The primary goal of the project is to separate HTML from server-side 
program logic as distinctly as we separate HTML from CSS & JavaScript.  A 
side-benefit is to be able to validate the HTML template and increase the 
likelihood that this validation will hold true for child pages generated 
from the template.  Ultimately I may create "templatesheets" that guide the 
creation of child pages in a way analagous to the way stylesheets guide the 
rendering of pages today, by merging database content, user input, and 
program logic with html templates using simplified scripting syntax.  This 
isn't a unique project -- there are plenty of templating systems out there 
already -- but I'm having a great time rolling my own.  I've done a lot of 
the work in meta-code and am now implementing it in ASP and PHP.

> > You say:
> > >I believe that regex lookaheads and lookbehinds are not supported in
> > >Javascript.
> >
> > Why would such be necessary in order to determine whether a matched pair of
> > <div/</div occurred within a string?  It seems like what I really need to
> > know is how to say in regexp, "match this string if it contains any
> > character but NOT the substring "</TAG"".  With that tool, I can filter for
> > nested TAGs inside my parent TAG.
>Because  a lookbehind should, in theory allow for a regex to say
>"find any /div that is not preceeded by a /div earlier in the string."
>If we could do that, then we could cut out the hassle of having to
>split on every tag.
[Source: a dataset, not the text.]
[-3.994, 4.221, 7.969], [-8.048, 4.222, 7.969], [-6.021, 2.894, 7.965], [-0.0, 4.275, 8.105], [-10.052, 2.816, 8.066], [-1.99, 2.816, 8.065], [-4.055, 5.715, 9.868], [-7.987, 5.715, 9.868], [-6.021, 1.497, 9.926], [-9.982, 1.414, 10.096], [-2.06, 1.414, 10.096], [-12.042, 5.686, 10.173], [-7.274, 4.666, 11.994], [-4.767, 4.666, 11.994], [-6.021, 1.929, 12.362], [-9.233, 1.915, 12.434], [-2.808, 1.915, 12.433], [-12.041, 4.74, 12.49], [-7.536, 0.497, 14.161], [-4.506, 3.279, 14.17], [-4.505, 0.498, 14.16], [-7.535, 3.279, 14.17], [-10.56, 3.321, 14.219], [-1.481, 3.321, 14.218], [-1.479, 0.477, 14.223], [-10.562, 0.477, 14.223], [-6.021, 4.737, 14.933], [-9.056, 4.735, 14.942], [-2.985, 4.735, 14.941], [-12.042, 1.898, 14.972], [-6.021, 1.887, 14.981], [-3.013, 1.896, 14.97], [-9.028, 1.895, 14.971], [-12.042, 4.732, 15.062], [-6.02, 3.314, 16.639], [-6.02, 0.469, 16.638], [-3.011, 3.314, 16.649], [-9.031, 3.314, 16.649], [-9.032, 0.473, 16.649], [-3.01, 0.473, 16.648], [-12.042, 3.314, 16.683], [-12.042, 0.476, 16.685], [-10.54, 4.733, 17.493], [-7.529, 4.732, 17.463], [-4.512, 4.732, 17.462], [-1.503, 4.733, 17.494], [-10.528, 1.894, 17.487], [-7.524, 1.893, 17.468], [-4.517, 1.893, 17.468], [-1.515, 1.894, 17.488], [-1.51, 3.314, 19.16], [-10.534, 3.313, 19.159], [-7.524, 3.312, 19.143], [-4.515, 3.313, 19.143], [-1.51, 0.476, 19.161], [-10.533, 0.476, 19.159], [-7.524, 0.475, 19.143], [-4.516, 0.475, 19.143], [-12.042, 4.733, 19.982], [-9.028, 4.732, 19.972], [-6.018, 4.732, 19.966], [-3.015, 4.733, 19.975], [-12.042, 1.895, 19.982], [-9.027, 1.893, 19.975], [-6.019, 1.893, 19.968], [-3.016, 1.895, 19.978], [-3.012, 3.315, 21.652], [-12.043, 3.314, 21.655], [-9.032, 3.313, 21.646], [-6.017, 3.313, 21.642], [-3.012, 0.476, 21.653], [-12.043, 0.476, 21.655], [-9.031, 0.473, 21.647], [-6.018, 0.473, 21.643], [-1.507, 4.735, 22.477], [-10.537, 4.731, 22.474], [-7.524, 4.731, 22.458], [-4.515, 4.731, 22.472], [-1.507, 1.898, 22.478], [-10.534, 1.896, 22.479], [-7.524, 1.888, 22.464], [-4.517, 1.896, 22.476]]}}, {"contact_face": "(10-12)", "contact_strains_percent": [3.4, -1.9], "area_angstrom2": 68.4, "formula": "C36Al37As40W40", "electron_barrier_eV": 0.89, "hole_barrier_eV": 1.1, "interface_energy_J_per_m2": 2.69, "rough_electron_barriers_at_the_semiconductors_upper_and_lower_faces_from_the_field_in_its_middle_eV": [1.11, 0.67], "k_mesh": [6, 2, 1], "largest_force_eV_per_angstrom": 0.089, "relaxation_settled": true, "thickest_mixed_layer_angstrom": 0.0, "contact_atoms": 76, "contact_atoms_over_3.6_angstrom_from_the_semiconductors": 46, "structure_from_the_learned_potential": {"lattice_angstrom": [[0.0, 5.676, 0.0], [-12.041, 0.0, 0.0], [-5.277, 1.333, 37.325]], "species": ["W", "W", "W", "W", "C", "C", "C", "C", "W", "W", "W", "W", "C", "C", "C", "C", "W", "W", "W", "W", "As", "As", "As", "As", "As", "As", "Al", "Al", "Al", "Al", "Al", "Al", "As", "As", "As", "Al", "As", "Al", "As", "Al", "As", "Al", "As", "Al", "As", "Al", "As", "Al", "As", "Al", "As", "Al", "As", "Al", "As", "Al", "As", "Al", "As", "Al", "As", "Al", "As", "Al", "As", "Al", "As", "Al", "As", "Al", "As", "Al", "As", "Al", "As", "Al", "As", "As", "As", "As", "Al", "Al", "Al", "Al", "Al", "As", "Al", "As", "As", "As", "As", "As", "As", "Al", "Al", "Al", "Al", "W", "W", "W", "W", "C", "C", "C", "C", "W", "W", "W", "W", "C", "C", "C", "C", "W", "W", "W", "W", "C", "C", "C", "C", "W", "W", "W", "W", "C", "C", "C", "C", "W", "W", "W", "W", "C", "C", "C", "C", "W", "W", "W", "W", "C", "C", "C", "C", "W", "W", "W", "W", "C", "C", "C", "C"], "cartesian_positions_angstrom": [[-7.528, 0.728, -15.077], [-4.515, 0.729, -15.08], [-10.542, 0.746, -15.071], [-1.502, 0.747, -15.075], [-1.505, 2.887, -14.698], [-10.539, 2.886, -14.695], [-4.52, 2.852, -14.598], [-7.525, 2.851, -14.596], [-0.004, 4.287, -13.893], [-2.962, 4.266, -13.859], [-9.081, 4.263, -13.854], [-6.021, 4.258, -13.747], [-6.021, 0.705, -13.494], [-9.06, 0.706, -13.482], [-2.984, 0.709, -13.483], [-0.002, 0.763, -13.438], [-10.562, 2.117, -12.659], [-1.479, 2.118, -12.661], [-4.49, 1.913, -12.621], [-7.552, 1.911, -12.618], [-7.705, 4.227, -11.773], [-4.333, 4.228, -11.773], [0.004, 3.782, -11.431], [-6.013, 1.606, -10.268], [-10.007, 1.372, -10.147], [-2.019, 1.371, -10.147], [-7.961, 5.715, -9.918], [-4.065, 5.713, -9.915], [-12.035, 5.624, -9.872], [-1.998, 2.788, -8.09], [-10.033, 2.789, -8.09], [-6.016, 2.858, -8.071], [-8.024, 4.237, -7.989], [-4.007, 4.234, -7.987], [-12.035, 4.185, -7.929], [0.0, 0.0, -6.021], [-2.007, 1.419, -6.021], [-8.028, 0.0, -6.021], [-10.034, 1.419, -6.021], [-4.014, 0.0, -6.021], [-6.021, 1.419, -6.021], [-10.034, 2.838, -4.014], [0.0, 4.257, -4.014], [-6.021, 2.838, -4.014], [-8.028, 4.257, -4.014], [-2.007, 2.838, -4.014], [-4.014, 4.257, -4.014], [-8.028, 0.0, -2.007], [-10.034, 1.419, -2.007], [-4.014, 0.0, -2.007], [-6.021, 1.419, -2.007], [0.0, 0.0, -2.007], [-2.007, 1.419, -2.007], [-6.021, 2.838, 0.0], [-8.028, 4.257, 0.0], [-2.007, 2.838, 0.0], [-4.014, 4.257, 0.0], [-10.034, 2.838, 0.0], [-12.041, 4.257, 0.0], [-4.014, 0.0, 2.007], [-6.021, 1.419, 2.007], [0.0, 0.0, 2.007], [-2.007, 1.419, 2.007], [-8.028, 0.0, 2.007], [-10.034, 1.419, 2.007], [-2.007, 2.838, 4.014], [-4.014, 4.257, 4.014], [-10.034, 2.838, 4.014], [0.0, 4.257, 4.014], [-6.021, 2.838, 4.014], [-8.028, 4.257, 4.014], [0.0, 0.0, 6.021], [-2.007, 1.419, 6.021], [-8.028, 0.0, 6.021], [-10.034, 1.419, 6.021], [-4.014, 0.0, 6.021], [-6.021, 1.419, 6.021], [-4.024, 4.226, 7.991], [-12.046, 4.233, 8.016], [-8.04, 4.279, 8.106], [-2.006, 2.845, 8.003], [-6.064, 2.847, 8.022], [-10.02, 2.839, 8.027], [-3.999, 5.704, 9.912], [-0.084, 5.694, 9.964], [-10.073, 1.378, 9.975], [-8.015, 5.678, 10.174], [-5.995, 1.453, 10.028], [-2.043, 1.515, 10.054], [-3.768, 4.368, 12.054], [-0.757, 4.379, 12.078], [-6.76, 4.388, 12.132], [-9.812, 4.398, 12.194], [-0.834, 1.929, 12.438], [-9.822, 1.953, 12.435], [-6.732, 1.944, 12.444], [-3.748, 1.936, 12.486], [-8.276, 5.832, 13.589], [-11.336, 5.822, 13.616], [-5.25, 5.791, 13.626], [-2.274, 5.766, 13.645], [-2.271, 2.229, 14.044], [-5.268, 2.231, 14.052], [-11.309, 2.237, 14.067], [-8.292, 2.241, 14.062], [-6.788, 3.615, 14.744], [-0.763, 3.61, 14.761], [-9.797, 3.617, 14.749], [-3.774, 3.613, 14.767], [-9.795, 5.753, 15.215], [-6.786, 5.75, 15.219], [-0.765, 5.744, 15.244], [-3.772, 5.746, 15.249], [-2.267, 1.467, 16.062], [-5.282, 1.469, 16.056], [-8.293, 1.471, 16.053], [-11.299, 1.47, 16.064], [-2.266, 3.59, 16.463], [-8.291, 3.602, 16.452], [-5.28, 3.595, 16.454], [-11.299, 3.597, 16.465], [-3.773, 4.989, 17.285], [-6.787, 4.992, 17.274], [-9.797, 4.992, 17.281], [-0.762, 4.988, 17.29], [-0.761, 1.446, 17.71], [-3.772, 1.449, 17.7], [-6.786, 1.45, 17.694], [-9.796, 1.449, 17.704], [-5.28, 2.847, 18.521], [-8.293, 2.847, 18.524], [-11.299, 2.845, 18.536], [-2.265, 2.844, 18.531], [-2.266, 4.97, 18.938], [-5.279, 4.973, 18.922], [-8.291, 4.972, 18.93], [-11.298, 4.968, 18.949], [-6.786, 0.701, 19.754], [-9.797, 0.69, 19.771], [-0.761, 0.689, 19.775], [-3.773, 0.7, 19.758], [-3.771, 2.832, 20.172], [-6.787, 2.833, 20.168], [-9.796, 2.829, 20.187], [-0.759, 2.828, 20.19], [-8.291, 4.224, 21.005], [-11.3, 4.215, 21.039], [-2.268, 4.223, 21.009], [-5.28, 4.23, 20.988], [-5.279, 0.691, 21.364], [-8.293, 0.671, 21.392], [-11.298, 0.65, 21.432], [-2.264, 0.67, 21.396]]}, "structure_relaxed_in_r2scan": {"lattice_angstrom": [[0.0, 5.676, 0.0], [-12.041, 0.0, 0.0], [-5.254, 1.324, 37.279]], "species": ["W", "W", "W", "W", "C", "C", "C", "C", "W", "W", "W", "W", "C", "C", "C", "C", "W", "W", "W", "W", "As", "As", "As", "As", "As", "As", "Al", "Al", "Al", "Al", "Al", "Al", "As", "As", "As", "Al", "As", "Al", "As", "Al", "As", "Al", "As", "Al", "As", "Al", "As", "Al", "As", "Al", "As", "Al", "As", "Al", "As", "Al", "As", "Al", "As", "Al", "As", "Al", "As", "Al", "As", "Al", "As", "Al", "As", "Al", "As", "Al", "As", "Al", "As", "Al", "As", "As", "As", "As", "Al", "Al", "Al", "Al", "Al", "As", "Al", "As", "As", "As", "As", "As", "As", "Al", "Al", "Al", "Al", "W", "W", "W", "W", "C", "C", "C", "C", "W", "W", "W", "W", "C", "C", "C", "C", "W", "W", "W", "W", "C", "C", "C", "C", "W", "W", "W", "W", "C", "C", "C", "C", "W", "W", "W", "W", "C", "C", "C", "C", "W", "W", "W", "W", "C", "C", "C", "C", "W", "W", "W", "W", "C", "C", "C", "C"], "cartesian_positions_angstrom": [[-7.524, 0.739, -15.099], [-4.514, 0.738, -15.102], [-10.532, 0.76, -15.094], [-1.509, 0.758, -15.098], [-1.49, 2.91, -14.676], [-10.549, 2.912, -14.678], [-4.51, 2.881, -14.592], [-7.528, 2.881, -14.59], [0.004, 4.292, -13.914], [-2.975, 4.285, -13.85], [-9.065, 4.285, -13.848], [-6.02, 4.261, -13.754], [-6.019, 0.755, -13.53], [-9.072, 0.752, -13.512], [-2.967, 0.752, -13.515], [0.002, 0.787, -13.471], [-10.604, 2.133, -12.686], [-1.436, 2.123, -12.688], [-4.48, 1.901, -12.672], [-7.559, 1.9, -12.67], [-7.712, 4.206, -11.745], [-4.33, 4.208, -11.748], [-0.012, 3.743, -11.403], [-6.022, 1.555, -10.26], [-9.965, 1.4, -10.18], [-2.082, 1.401, -10.179], [-7.957, 5.696, -9.888], [-4.088, 5.696, -9.889], [-12.044, 5.673, -9.94], [-1.998, 2.793, -8.091], [-10.045, 2.792, -8.091], [-6.021, 2.824, -8.079], [-8.027, 4.218, -7.971], [-4.015, 4.218, -7.971], [-12.042, 4.23, -7.967], [0.0, 0.0, -6.021], [-2.007, 1.419, -6.021], [-8.028, 0.0, -6.021], [-10.034, 1.419, -6.021], [-4.014, 0.0, -6.021], [-6.021, 1.419, -6.021], [-10.034, 2.838, -4.014], [0.0, 4.257, -4.014], [-6.021, 2.838, -4.014], [-8.028, 4.257, -4.014], [-2.007, 2.838, -4.014], [-4.014, 4.257, -4.014], [-8.028, 0.0, -2.007], [-10.034, 1.419, -2.007], [-4.014, 0.0, -2.007], [-6.021, 1.419, -2.007], [0.0, 0.0, -2.007], [-2.007, 1.419, -2.007], [-6.021, 2.838, 0.0], [-8.028, 4.257, 0.0], [-2.007, 2.838, 0.0], [-4.014, 4.257, 0.0], [-10.034, 2.838, 0.0], [-12.041, 4.257, 0.0], [-4.014, 0.0, 2.007], [-6.021, 1.419, 2.007], [0.0, 0.0, 2.007], [-2.007, 1.419, 2.007], [-8.028, 0.0, 2.007], [-10.034, 1.419, 2.007], [-2.007, 2.838, 4.014], [-4.014, 4.257, 4.014], [-10.034, 2.838, 4.014], [0.0, 4.257, 4.014], [-6.021, 2.838, 4.014], [-8.028, 4.257, 4.014], [0.0, 0.0, 6.021], [-2.007, 1.419, 6.021], [-8.028, 0.0, 6.021], [-10.034, 1.419, 6.021], [-4.014, 0.0, 6.021], [-6.021, 1.419, 6.021], [-4.065, 4.196, 7.945], [-12.076, 4.198, 7.954], [-8.07, 4.347, 8.202], [-2.049, 2.829, 8.012], [-6.123, 2.849, 8.068], [-10.016, 2.852, 8.056], [-4.019, 5.699, 9.824], [-0.185, 5.702, 9.832], [-10.216, 1.394, 10.031], [-8.134, 5.743, 10.461], [-6.007, 1.412, 10.08], [-2.104, 1.531, 10.088], [-3.682, 4.4, 11.935], [-0.724, 4.407, 11.917], [-6.674, 4.368, 12.097], [-9.823, 4.376, 12.126], [-0.746, 2.048, 12.535], [-9.749, 1.974, 12.499], [-6.773, 1.98, 12.506], [-3.719, 2.047, 12.544], [-8.251, 5.822, 13.552], [-11.321, 5.802, 13.634], [-5.195, 5.794, 13.618], [-2.223, 5.8, 13.628], [-2.23, 2.237, 14.025], [-5.227, 2.229, 14.015], [-11.287, 2.235, 14.033], [-8.257, 2.236, 14.084], [-6.75, 3.606, 14.753], [-0.727, 3.612, 14.801], [-9.77, 3.606, 14.754], [-3.738, 3.614, 14.789], [-9.768, 5.755, 15.183], [-6.748, 5.749, 15.172], [-0.731, 5.742, 15.215], [-3.736, 5.741, 15.202], [-2.234, 1.477, 16.049], [-5.245, 1.475, 16.029], [-8.259, 1.468, 16.031], [-11.271, 1.476, 16.044], [-2.237, 3.596, 16.447], [-8.259, 3.612, 16.421], [-5.244, 3.602, 16.429], [-11.274, 3.605, 16.443], [-3.742, 4.995, 17.266], [-6.754, 4.993, 17.244], [-9.769, 4.991, 17.254], [-0.734, 4.993, 17.277], [-0.732, 1.455, 17.682], [-3.745, 1.454, 17.668], [-6.753, 1.457, 17.664], [-9.769, 1.457, 17.678], [-5.252, 2.847, 18.486], [-8.264, 2.85, 18.488], [-11.27, 2.847, 18.505], [-2.237, 2.847, 18.504], [-2.238, 4.976, 18.909], [-5.253, 4.984, 18.891], [-8.265, 4.98, 18.901], [-11.27, 4.974, 18.914], [-6.761, 0.696, 19.71], [-9.769, 0.688, 19.728], [-0.733, 0.689, 19.738], [-3.744, 0.698, 19.72], [-3.746, 2.84, 20.13], [-6.761, 2.841, 20.127], [-9.769, 2.834, 20.151], [-0.732, 2.834, 20.153], [-8.26, 4.23, 20.964], [-11.271, 4.226, 20.993], [-2.245, 4.23, 20.97], [-5.254, 4.234, 20.944], [-5.254, 0.694, 21.328], [-8.271, 0.669, 21.362], [-11.272, 0.654, 21.398], [-2.235, 0.669, 21.365]]}}], "notes_on_the_results": {"notes": ["in cell 2 the two interfaces together are rich in the semiconductor's anions, as the search could choose among a face's endings and add atoms; a real contact with fewer to draw on could have another barrier", "the search could add or remove atoms at the chemical potentials given, as if from a reservoir, and the interface energy includes what that gained; had the two crystals been their only source, with pure elements left over, the same cells would give 2.86 J/m², or less if those elements reacted in turn"]}, "run_times": ["structure search with the learned potential PET-MAD, 8 runs (109 to 216 atoms): 727 to 1,417 s each on 16 vCPUs (AMD EPYC).", "r²SCAN relaxation in our DFT code, 2 runs (153 to 174 atoms): 250 to 577 s each on 16 vCPUs (AMD EPYC).", "r²SCAN single point in our DFT code (174 atoms): 884 s on 16 vCPUs (AMD EPYC).", "r²SCAN single point in our DFT code (153 atoms): 169 s on 16 vCPUs (AMD EPYC)."]}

Unless my thinking is faulty, which is a consideration
>at this late hour.

RegEx allows us to find strings that don't contain specific characters:

         /<div[^>]+id=\"bob\"/

which I believe means:

         find '<div' followed by 1-N characters BUT NOT '>' followed by 
'id="bob"'

...a regex way of selecting for div#bob.

What I want to do is say "BUT NOT '/div'" -- i.e. exclude a string, not 
just selected single characters.  I want to be able to select:

         <div...>...</div>

and be sure I'm not capturing:

         <div...>...</div>...</div>

Possible?

Paul